The  Frank Lloyd Gallery is pleased to present an exhibition that traces the  development of Craig Kauffman's paintings from 1958 to 1964. A turning  point in modern Los Angeles art, the paintings were sparse, clean,  sensuous, yet intelligent. Kauffman absorbed influences from European  painting as well as American abstraction. Even as a teenager, Kauffman  had read Laszlo Moholy-Nagy's book The New Vision.  By 1958, he had clearly begun to work in opposition to the dominant  Abstract Expressionist mode. Kauffman has stated that his lean, lyrical  look was a personal reaction to the heavy and thick abstract painting of  the time.

In the early 1960s, after living for two years in  Europe, Kauffman began a series of work that took forms from the earlier  paintings. In small paintings on advertisements for shoes and lingerie,  the artist explored sensual abstract forms and acknowledged the  influence of Dada. He later recounted the "things I was interested in:  kind of sexual, biomorphic mixture of mechanical things."
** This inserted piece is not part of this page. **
When the reaction [C4H9S]* + SiH3(NiPr2) → NiPr2* + [C4H9S]SiH3 (SiH3(NiPr2) = (diisopropylamino)silane) at a full inhibitor layer of butanethiol (bound by BuSH → C4H9S* + ½ H2; 5.9 per nm²) on bare Mo(110) (1.54 nm² cell, gas at 10 Pa) is calculated with transition-state theory on optB88-vdW//r2SCAN+rVV10 (remark: not checked against measurements; from a constrained structure, not a true saddle; the final products' energy is unknown; with estimated vibrations), the log10 of the site-normalized net reaction rate in s⁻¹ at 150 °C, with competing channels neglected is -90.6, the log10 of the site-normalized net reaction rate in s⁻¹ at 250 °C, with competing channels neglected is -73.6 and the log10 of the site-normalized net reaction rate in s⁻¹ at 350 °C, with competing channels neglected is -62.0.
We ran DD-PBE0 on HSE06 geometries on Mg on Ti's site in rutile TiO2 (space group P42/mnm) (charge -1, spin 1/2, about Cs symmetry, nucleus: O with 1 Mg at 2.08 Å and 2 Ti at 2.08 to 2.10 Å, with the most spin) (remark: this charge is never the stable one) and found that its ¹⁷O hyperfine coupling (A$_{xx}$ + A$_{yy}$ + A$_{zz}$)/3 is -39.1 MHz, its anisotropic ¹⁷O hyperfine coupling constant b (A∥ = a + 2b) is -123 MHz, its eQV_zz/h at the ¹⁷O nucleus is -13.8 MHz and its ∫(ρ↑ − ρ↓) dV over the atom's Voronoi cell is 0.832 electrons.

Transferring  those images to paintings on flat plastic in 1962 and 1963, Kauffman  integrated bold line and intense color with playfully suggestive forms.  This exhibition includes works that were shown at Kauffman's 1962-3  exhibit at Ferus Gallery. Painted on the reverse of acrylic plastic and  employing flat shapes with rounded contours, the works predict the  artist's later vacuum formed pieces. As stated by art historian Susan  Larsen, "They had the sleek good looks of a well-made machine, animated  by strong sexual overtones. As such, they are late twentieth-century  counterparts to the mechanic-erotic visions of Duchamp and Picabia."